Cochineal scale insects (Dactylopius coccus) grow on cacti in the Southwest. The infestation may be limited, but sometimes hundreds of the insects can be all over the cactus plant as tiny white pulpy blobs. The insects produce carminic acid, which deters most other insect predators and produces a deep red color known as carmine.

Obtaining Red Dye from Insects

I discovered these little pests on one of my hikes through the hill country not long ago and was fascinated by how many had populated the prickly pear cactus along my driveway. Upon further investigation I discovered that native Indians and indigenous people from Mexico used the cochineal to make red dye. After the Spaniards colonized the region in the 1500s, they took the cochineal dye back to Spain with them for trade purposes and it became as valuable as silver.

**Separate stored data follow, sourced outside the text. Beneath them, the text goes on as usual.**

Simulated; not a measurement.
{"material": "amorphous Ge₂₁Sn₉Se₆₅Te₅", "family": "infrared chalcogenide glasses", "design": {"base": "Se", "second": "Ge", "second_percent": 21, "third": "Te", "third_percent": 5, "fourth": "Sn", "fourth_percent": 9}, "nominal_atomic_percent": {"Ge": 21.0, "Se": 65.0, "Sn": 9.0, "Te": 5.0}, "method": "One cell of this glass, which learned potentials quenched from the melt and DFT then relaxed. One cell's values scatter about the glass's. The melts were cooled under a load, which was chosen to bring six trial glasses near their measured densities. So fast a quench leaves more disorder than a real glass has, and the composition may really crystallise or unmix. VASP then calculated the cells in r²SCAN+rVV10 at one k-point, without spin. A cell counts as relaxed if no force is over 0.15 eV/Å. A learned potential proposes how the ions follow a strain or a field, and directions in which it slides are pinned. That can leave one cell's modulus a fifth too high. The moduli are Voigt's averages, an upper bound. Neighbours are counted within 0.4 Å of the sum of their covalent radii but not across four-membered rings, and their means are over the atoms. The mean bond length averages each kind of bond's median. The formation energy is from the elements' crystals and molecules, whose runs had their own cutoff and k-meshes, with no correction. The electrons' responses are plain r²SCAN's. The spectrum is of independent electrons on a finer mesh, with the empty bands raised by HSE06's shift. Tauc's line is fitted where α is 100,000 to 400,000 per cm. The index is at 1550 nm, from that spectrum alone. The index leaves out the defects' absorption, below the Tauc gap or under 0.25 eV in r²SCAN. A nearly gapless cell's index can be a fifth from the others'.", "check_against_measurements": {"summary": "Against measurements on chalcogenide films and glasses, this method's mean error, and its root-mean-square error in a change, were: density 3% low and 4% (32 cases, and 1 with no value); Young's modulus 14% low and 20% (32 cases); index 7% high and 11% (18 cases); dielectric constant κ 4% high and 24% (8 cases, and 2 with no value); Tauc gap 22% low and 29% (27 cases). Over amorphous materials of all sorts, they were 1% high and 2% for 50 bond lengths, and 1% high and 13% for 53 coordination numbers. Between like materials the Tauc gap did no better than predicting no change. There were too few cases to judge dielectric constant κ. No formation energy or thermal conductivity was compared.", "properties": {"density": {"bar": "met", "least_change_taken_as_resolved": "10%"}, "Young's modulus": {"bar": "missed, with an error in a change of 20%, against a bar of 13% and 44% for predicting no change", "least_change_taken_as_resolved": "22%"}, "refractive index": {"bar": "missed, with an error in a change of 11%, against a bar of 3.5% and 22% for predicting no change", "least_change_taken_as_resolved": "13%"}, "mean bond length": {"bar": "missed, with an error in a change of 2.7% among films, against a bar of 2% and 22% for predicting no change", "least_change_taken_as_resolved": "4%"}, "mean coordination number": {"bar": "missed, with an error in a change of 13% (15% among films), against a bar of 10% and 69% for predicting no change", "least_change_taken_as_resolved": "17%"}}, "failed": {"Tauc gap, between like materials": "an error in a change of 29%, against a bar of 9% and 24% for predicting no change"}}, "atoms_in_the_cell": {"Ge": 21, "Se": 65, "Sn": 9, "Te": 5}, "density_g_per_cm3": 4.675, "youngs_modulus_gpa": 19.481, "mean_coordination": 2.6, "mean_bond_length_angstrom": 2.462, "formation_energy_ev_per_atom": -0.2, "static_dielectric_constant": 11.43, "refractive_index": 2.796, "tauc_gap_ev": 1.306, "bulk_modulus_gpa": 15.655, "shear_modulus_gpa": 7.536, "electronic_dielectric_constant": 7.577, "hse06_gap_between_levels_at_gamma_ev": 1.188, "failures": [], "structure_from_the_learned_potential": {"cubic_cell_side_angstrom": 14.362, "positions_angstrom": {"Ge": [[4.439, 9.533, 3.52], [10.387, 12.449, 14.087], [2.969, 3.7, 9.596], [13.109, 13.748, 1.811], [4.653, 1.365, 11.928], [1.7, 4.961, 2.563], [5.666, 8.523, 0.344], [13.972, 4.613, 8.459], [11.696, 9.271, 12.446], [7.806, 6.947, 12.342], [0.897, 9.089, 3.011], [9.15, 0.824, 13.256], [6.248, 13.646, 5.361], [2.16, 3.873, 6.011], [7.7, 10.196, 5.836], [3.571, 2.729, 0.269], [7.77, 7.5, 3.152], [12.556, 13.503, 8.485], [0.244, 9.383, 13.588], [10.8, 10.634, 7.315], [9.843, 5.27, 3.515]], "Se": [[11.618, 0.636, 6.84], [11.583, 0.985, 2.727], [9.181, 2.965, 14.25], [11.343, 7.827, 10.576], [2.456, 9.525, 4.795], [7.615, 5.215, 2.537], [4.124, 13.064, 4.365], [8.344, 5.011, 11.074], [9.704, 10.508, 12.899], [10.494, 12.161, 5.479], [3.625, 4.768, 7.601], [7.955, 5.258, 8.089], [0.383, 6.686, 9.19], [7.669, 1.779, 3.247], [12.759, 8.022, 14.201], [4.978, 11.686, 2.66], [7.719, 9.104, 1.441], [14.175, 12.698, 6.859], [5.228, 10.602, 13.811], [4.157, 7.755, 2.021], [5.969, 1.158, 6.682], [13.483, 10.774, 12.028], [12.781, 9.392, 7.728], [3.352, 4.931, 4.224], [2.277, 1.499, 5.928], [9.587, 6.907, 13.923], [13.425, 3.456, 13.809], [7.377, 8.794, 10.908], [2.107, 8.235, 12.677], [10.898, 11.965, 9.272], [0.383, 13.351, 3.519], [0.794, 2.782, 9.497], [11.79, 11.754, 1.517], [7.955, 13.849, 3.7], [7.026, 4.878, 5.96], [1.874, 12.101, 12.202], [2.443, 1.463, 12.875], [11.555, 5.21, 1.936], [2.708, 4.937, 0.408], [0.195, 6.829, 2.559], [3.297, 5.103, 11.407], [10.528, 3.841, 5.263], [1.243, 10.519, 1.118], [9.871, 7.551, 4.191], [14.224, 4.457, 6.093], [11.3, 14.281, 12.89], [5.786, 6.488, 13.511], [4.694, 2.045, 9.679], [14.337, 0.073, 14.331], [5.718, 2.689, 13.604], [6.58, 11.9, 6.973], [13.481, 14.274, 10.455], [11.702, 4.018, 8.814], [6.212, 8.416, 4.954], [8.948, 9.128, 7.521], [5.279, 13.417, 11.913], [8.246, 13.42, 0.191], [1.919, 9.609, 8.714], [12.294, 3.719, 11.753], [13.215, 9.813, 3.934], [9.115, 10.848, 4.049], [0.069, 3.236, 2.817], [8.153, 1.45, 11.189], [9.266, 0.84, 7.312], [3.82, 1.406, 2.204]], "Sn": [[10.458, 5.832, 7.227], [2.395, 13.315, 0.225], [10.683, 5.728, 11.9], [1.772, 14.022, 10.302], [11.466, 2.828, 0.979], [0.739, 5.961, 11.76], [1.572, 1.276, 3.49], [3.744, 10.218, 11.536], [8.077, 2.527, 5.684]], "Te": [[7.35, 13.569, 10.403], [4.117, 8.568, 7.92], [5.152, 7.477, 10.245], [13.223, 7.947, 5.714], [2.008, 12.147, 7.975]]}}, "structure_relaxed_by_dft": {"cubic_cell_side_angstrom": 14.376, "positions_angstrom": {"Ge": [[4.404, 9.49, 3.52], [10.435, 12.506, 14.093], [3.02, 3.725, 9.605], [13.163, 13.799, 1.785], [4.634, 1.375, 11.916], [1.704, 4.976, 2.596], [5.655, 8.524, 0.349], [13.985, 4.693, 8.538], [11.72, 9.288, 12.428], [7.842, 6.964, 12.371], [0.898, 9.101, 2.967], [9.149, 0.867, 13.263], [6.19, 13.664, 5.342], [2.144, 3.917, 6.044], [7.673, 10.208, 5.82], [3.597, 2.705, 0.315], [7.775, 7.496, 3.169], [12.556, 13.519, 8.442], [0.292, 9.36, 13.548], [10.768, 10.577, 7.346], [9.867, 5.241, 3.567]], "Se": [[11.616, 0.648, 6.8], [11.695, 1.023, 2.788], [9.223, 2.998, 14.286], [11.251, 7.902, 10.546], [2.437, 9.43, 4.809], [7.643, 5.215, 2.555], [4.03, 12.997, 4.439], [8.347, 4.997, 11.112], [9.751, 10.553, 12.925], [10.523, 12.067, 5.467], [3.696, 4.746, 7.598], [7.858, 5.034, 8.187], [0.384, 6.729, 9.361], [7.672, 1.741, 3.214], [12.812, 7.973, 14.127], [4.832, 11.676, 2.66], [7.689, 9.119, 1.47], [14.161, 12.705, 6.822], [5.176, 10.61, 13.872], [4.14, 7.714, 2.007], [5.909, 1.221, 6.584], [13.523, 10.79, 12.026], [12.794, 9.38, 7.689], [3.368, 4.908, 4.247], [2.073, 1.522, 6.0], [9.647, 6.873, 13.928], [13.484, 3.63, 13.906], [7.41, 8.821, 10.952], [2.163, 8.237, 12.627], [10.892, 11.984, 9.26], [0.497, 13.344, 3.416], [0.825, 2.829, 9.495], [11.852, 11.797, 1.496], [7.855, 13.825, 3.635], [7.063, 4.837, 5.947], [1.906, 12.09, 12.234], [2.434, 1.496, 12.881], [11.565, 5.187, 1.968], [2.788, 4.934, 0.482], [0.188, 6.836, 2.532], [3.465, 5.133, 11.391], [10.551, 3.783, 5.302], [1.339, 10.483, 1.053], [9.883, 7.553, 4.198], [14.235, 4.587, 6.159], [11.314, 0.001, 12.899], [5.846, 6.469, 13.571], [4.711, 2.04, 9.66], [14.326, 0.126, 14.287], [5.729, 2.641, 13.624], [6.634, 11.951, 6.971], [13.495, 14.285, 10.416], [11.728, 4.06, 8.907], [6.176, 8.4, 4.969], [8.88, 9.127, 7.552], [5.283, 13.447, 11.962], [8.253, 13.424, 0.129], [1.903, 9.7, 8.766], [12.406, 3.791, 11.806], [13.202, 9.83, 3.847], [9.134, 10.788, 4.043], [0.064, 3.26, 2.849], [8.123, 1.475, 11.196], [9.246, 0.752, 7.258], [3.849, 1.373, 2.252]], "Sn": [[10.296, 5.799, 7.31], [2.356, 13.353, 0.239], [10.717, 5.741, 11.847], [1.759, 14.033, 10.38], [11.524, 2.818, 0.979], [0.873, 5.9, 11.874], [1.584, 1.303, 3.511], [3.838, 10.301, 11.498], [8.106, 2.495, 5.659]], "Te": [[7.325, 13.598, 10.405], [4.051, 8.589, 7.915], [5.15, 7.545, 10.217], [13.18, 7.977, 5.623], [1.988, 12.213, 7.957]]}}, "run_times": ["melt and quench on a learned NEP in LAMMPS, and an anneal on PET-MAD-S 1.6, 6 runs (100 atoms): 1,240 to 1,311 s each on 4 vCPUs (AMD EPYC).", "r²SCAN+rVV10 relaxation in VASP, 6 runs (100 atoms): 534 to 1,262 s each on 16 vCPUs (AMD EPYC).", "r²SCAN response to a field in VASP, 4 runs (100 atoms): 1,930 to 3,535 s each on 16 vCPUs (AMD EPYC).", "r²SCAN+rVV10 elastic constants in VASP, 6 runs (100 atoms): 931 to 1,303 s each on 16 vCPUs (AMD EPYC).", "HSE06 levels in VASP, 4 runs (100 atoms): 247 to 294 s each on 16 vCPUs (AMD EPYC).", "r²SCAN optical spectrum in VASP, 4 runs (100 atoms): 627 to 743 s each on 16 vCPUs (AMD EPYC).", "r²SCAN+rVV10 force constants in VASP, 3 runs (100 atoms): 628 to 682 s each on 16 vCPUs (AMD EPYC)."]}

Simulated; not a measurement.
{"formula": "TlHgAlF6", "space_group": "Imma", "property": "spin–orbit splittings at the band edges", "method": {"name": "r²SCAN with spin–orbit coupling", "program": "dft", "known_error": "In our tests on 11 semiconductors with no atom heavier than tellurium, r²SCAN's split-off energies were typically 5% under the measured ones (in Carrier and Wei, arXiv:cond-mat/0403409), while its gaps are usually too narrow, and its spin splittings have had only one test against measurement (Sakano et al., arXiv:1205.3005)."}, "notes": ["The bands, and so the gap, were made self-consistent with spin–orbit coupling, with no atom moved.", "The crystal has an inversion, which with time reversal keeps every level twofold, so no band's spins are split.", "Coordinates of k are in the reciprocal axes of the conventional cell.", "The remaining notes are on the crystal's structure and ground state.", "Without spin–orbit coupling, the gap in r²SCAN of a halide of Tl or Pb is typically about 10% too narrow."], "structure": {"cell": {"a": 7.166, "b": 7.511, "c": 9.994}, "sites": [["Tl", "4e", 0, 0.25, 0.5924], ["Hg", "4a", 0, 0, 0], ["Al", "4c", 0.25, 0.25, 0.25], ["F", "4e", 0, 0.25, 0.2149], ["F", "4e", 0, 0.25, 0.8866], ["F", "16j", 0.2225, 0.0818, 0.376]], "relaxed_in": "r²SCAN", "starting_structure": "a calculated one from the Alexandria database"}, "values": {"r²SCAN_gap_without_the_coupling_eV": 3.36, "r²SCAN_gap_with_the_coupling_eV": 3.32, "valence_top_at": "near k = (0, 0.46, 0)", "conduction_bottom_at": "zone-boundary point k = (0.5, 0, 0.5)", "valence_spin_splitting_meV": 0, "valence_spin_splitting_coefficient_α_eV_Å": 0, "conduction_spin_splitting_meV": 0, "conduction_spin_splitting_coefficient_α_eV_Å": 0}, "ground_state": {"method": "r²SCAN", "program": "dft", "energy_above_hull_meV_per_atom": 4, "magnetic_order": "none"}, "notes_on_the_results": {"notes": ["Without the coupling, neither edge is a threefold level that lies clear of the other bands, so no split-off energy is given."]}, "run_times": {"this_property": ["r²SCAN+SOC single point with band energies (18 atoms, 45 k-points, with a search for the band edges over many further k-points): 10 s on 16 vCPUs (AMD EPYC)."]}}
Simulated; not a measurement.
{"series": "Ru(EtCp)(dmpd)* → Ru(cyclo[C(CHCH3)CHCHCHCH])(dmpd)* + H* (dmpd is 2,4-dimethylpentadienyl, C7H11) (EtCp is ethylcyclopentadienyl, C7H9), on the clean faces of conductors", "what_changes": "the face", "about": "These values are gathered from the members' own records, and the series may have further members that aren't given here. A pair of members is compared in the methods that have both. The methods disagree on it if two put it in opposite orders, each by more than any stated margin, and it's otherwise too close to tell if one is within that margin. Signs are counted likewise. A percentage is null where the mean size is within the margin. Agreement between methods doesn't show that they're right.", "quantities": [{"quantity": "the reaction's energy, in eV", "methods_and_checks": ["Plane-wave PAW DFT. rev-vdW-DF2 made the structures and vibrations, from starts that learned potentials proposed, and r²SCAN+rVV10, optB88-vdW and RPBE are single points on those structures. optB88-vdW is close kin to rev-vdW-DF2, so their agreement shows little, and RPBE has no dispersion, so it binds large fragments too weakly. A star marks what is adsorbed. Each fragment is alone in its cell on a clean face, where a film that grows is crowded and rough. Energies are electronic, with no zero-point energy unless they say so. Against 9 binding energies of H, O and small molecules on Ru, Rh and Ir, derived from measurements, the mean absolute error was 0.33 eV (29% of the mean size) in rev-vdW-DF2, 0.49 (43%) in r²SCAN+rVV10, 0.33 (29%) in optB88-vdW and 0.29 (25%) in RPBE. In rev-vdW-DF2, all of them were too strong. RPBE's error is mostly that of NH₃ and two alkanes, which it binds too weakly or not at all. In rev-vdW-DF2, 7 differences between them of over 0.2 eV (0.61 on average) were 25% off, and 100% had the right sign. So rev-vdW-DF2 missed our pass mark (0.2 eV and 25%, with differences under 50% off and 85% right in sign). Trends between faces are barely tested. No measured case had a halogen, a precursor or a large ligand, or was on Mo or a compound. In all 26 whole reactions that were checked against tabulated enthalpies (of metal halides, carbonyls and RuO₄), all four methods put the way from the gaseous precursor to the film too far uphill, by a mean 1.6 to 1.9 eV a molecule (47% to 57% of the mean size). Their spread doesn't show this error, and how it's shared among the steps is unknown."], "members": [{"member": "Ru(0001)", "note": "Ru(EtCp)(dmpd)* is taken as it lands from the gas, with no full bond from its Ru to the slab. A form with one may be much lower, and may be the one in which it lands on another face. ", "rev-vdW-DF2": -2.78, "r²SCAN+rVV10": -3.01, "optB88-vdW": -2.47, "RPBE": -1.11}, {"member": "Ru(10-11)", "note": "Ru(EtCp)(dmpd)* is taken as it lands from the gas, with no full bond from its Ru to the slab. A form with one may be much lower, and may be the one in which it lands on another face. Ru(cyclo[C(CHCH3)CHCHCHCH])(dmpd)* comes close to its own image in the next cell (H–H 1.83 Å), so its energy may depend on the cell's size.", "rev-vdW-DF2": -3.06, "r²SCAN+rVV10": -3.33, "optB88-vdW": -2.86, "RPBE": -1.83}], "agreement": {"margin": 0.05, "all methods but RPBE": {"on_each_member's_sign": {"agree": 2, "disagree": 0}, "on_each_pair's_order": {"agree": 1, "disagree": 0}}, "all methods": {"on_each_member's_sign": {"agree": 2, "disagree": 0}, "on_each_pair's_order": {"agree": 1, "disagree": 0}}, "r²SCAN+rVV10 against rev-vdW-DF2": {"on_each_member's_sign": {"agree": 2, "disagree": 0}, "on_each_pair's_order": {"agree": 1, "disagree": 0}, "mean_difference": -0.25, "mean_absolute_difference_as_percent_of_the_mean_size": 8.6, "mean_absolute_difference_in_changes_between_members_as_percent_of_their_mean_size": 14.3}, "optB88-vdW against rev-vdW-DF2": {"on_each_member's_sign": {"agree": 2, "disagree": 0}, "on_each_pair's_order": {"agree": 1, "disagree": 0}, "mean_difference": 0.255, "mean_absolute_difference_as_percent_of_the_mean_size": 8.7, "mean_absolute_difference_in_changes_between_members_as_percent_of_their_mean_size": 39.3}, "RPBE against rev-vdW-DF2": {"on_each_member's_sign": {"agree": 2, "disagree": 0}, "on_each_pair's_order": {"agree": 1, "disagree": 0}, "mean_difference": 1.45, "mean_absolute_difference_as_percent_of_the_mean_size": 49.7, "mean_absolute_difference_in_changes_between_members_as_percent_of_their_mean_size": 157.1}}}, {"quantity": "the barrier, as the rise from the reactants to the highest of them, the top and the products, in eV", "methods_and_checks": ["Plane-wave PAW DFT. rev-vdW-DF2 made the structures and vibrations, from starts that learned potentials proposed, and r²SCAN+rVV10, optB88-vdW and RPBE are single points on those structures. optB88-vdW is close kin to rev-vdW-DF2, so their agreement shows little, and RPBE has no dispersion, so it binds large fragments too weakly. A star marks what is adsorbed. Each fragment is alone in its cell on a clean face, where a film that grows is crowded and rough. Energies are electronic, with no zero-point energy unless they say so. Against 15 barriers of small molecules on Ru, Rh, Ir and NiAl, derived from measurements (three are those of functionals that match molecular beams, one of them RPBE), the mean absolute error was 0.41 eV (46% of the mean size) in rev-vdW-DF2, 0.50 (55%) in r²SCAN+rVV10, 0.35 (39%) in optB88-vdW and 0.16 (18%) in RPBE. On average rev-vdW-DF2 put the 7 from the gas 0.56 eV (77%) too low, the 5 splittings on the surface 0.29 eV (31%) too low and the 3 recombinations 0.28 eV (22%) too high. In rev-vdW-DF2, 29 differences between them of over 0.2 eV (0.87 on average) were 58% off, and 86% had the right sign. So rev-vdW-DF2 missed our pass mark (0.2 eV and 25%, with differences under 50% off and 85% right in sign). RPBE met it. Trends between faces are barely tested. No measured case had a halogen, a precursor or a large ligand, or was on Mo or a silicide. In all 26 whole reactions that were checked against tabulated enthalpies (of metal halides, carbonyls and RuO₄), all four methods put the way from the gaseous precursor to the film too far uphill, by a mean 1.6 to 1.9 eV a molecule (47% to 57% of the mean size). Their spread doesn't show this error, and how it's shared among the steps is unknown."], "members": [{"member": "Ru(0001)", "note": "Ru(EtCp)(dmpd)* is taken as it lands from the gas, with no full bond from its Ru to the slab. A form with one may be much lower, and may be the one in which it lands on another face. ", "rev-vdW-DF2": 0.31, "r²SCAN+rVV10": 0.33, "optB88-vdW": 0.43, "RPBE": 0.55}, {"member": "Ru(10-11)", "note": "Ru(EtCp)(dmpd)* is taken as it lands from the gas, with no full bond from its Ru to the slab. A form with one may be much lower, and may be the one in which it lands on another face. Ru(cyclo[C(CHCH3)CHCHCHCH])(dmpd)* comes close to its own image in the next cell (H–H 1.83 Å), so its energy may depend on the cell's size.", "rev-vdW-DF2": 0.34, "r²SCAN+rVV10": 0.36, "optB88-vdW": 0.5, "RPBE": 0.3}], "agreement": {"margin": 0.05, "all methods but RPBE": {"on_each_member's_sign": {"agree": 2, "disagree": 0}, "on_each_pair's_order": {"agree": 0, "disagree": 0, "too_close_to_tell": 1}}, "all methods": {"on_each_member's_sign": {"agree": 2, "disagree": 0}, "on_each_pair's_order": {"agree": 0, "disagree": 1}}, "r²SCAN+rVV10 against rev-vdW-DF2": {"on_each_member's_sign": {"agree": 2, "disagree": 0}, "on_each_pair's_order": {"agree": 0, "disagree": 0, "too_close_to_tell": 1}, "mean_difference": 0.02, "mean_absolute_difference_as_percent_of_the_mean_size": 6.2, "mean_absolute_difference_in_changes_between_members_as_percent_of_their_mean_size": null}, "optB88-vdW against rev-vdW-DF2": {"on_each_member's_sign": {"agree": 2, "disagree": 0}, "on_each_pair's_order": {"agree": 0, "disagree": 0, "too_close_to_tell": 1}, "mean_difference": 0.14, "mean_absolute_difference_as_percent_of_the_mean_size": 43.1, "mean_absolute_difference_in_changes_between_members_as_percent_of_their_mean_size": null}, "RPBE against rev-vdW-DF2": {"on_each_member's_sign": {"agree": 2, "disagree": 0}, "on_each_pair's_order": {"agree": 0, "disagree": 0, "too_close_to_tell": 1}, "mean_difference": 0.1, "mean_absolute_difference_as_percent_of_the_mean_size": 43.1, "mean_absolute_difference_in_changes_between_members_as_percent_of_their_mean_size": null}}}]}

Today the same cochineal is classified as red dye #4 by the US government and is frequently used as a component of lipstick and other cosmetics. Many early painters also used cochineal for their own paintings, including Van Gogh and Turner.

Making Red Paint from Insects

When I first began delving into painting with earth, I initially decided to limit my scope to just the mineral and plant kingdoms. Dirt and plants were my motto! But these little creatures have gotten my attention, especially since they seem to have invaded many of the prickly pear along my path.  My husband, Barton, squished one to prove that it was the infamous Dactylopius coccus. I didn’t believe it at first, but it turned a bright red in his hand.

We collected some, scraping the insects into a small jar. I kept them in the refrigerator for a few days until I was ready to make paint. I didn’t have a lot, so I scraped them into my mortar and ground them first. After that I was going to transfer them to a glass plate for more grinding with a muller stone, but I didn’t get that far. They ground up into a syrupy gel that was more of a raspberry color than the bright red I had expected. Then I added gum arabic and continued mixing until the consistency was smooth. Following that process, I transferred the mixture to my palette and allowed it to dry.

The color I achieved is a lovely magenta-like hue. Depending on how much water is mixed into the paint, the tones range from very dark, almost purple, to a soft, light pinkish color. I’m going to keep researching these insects and explore other techniques for extracting the red color. At this point I must confess that red is my favorite color!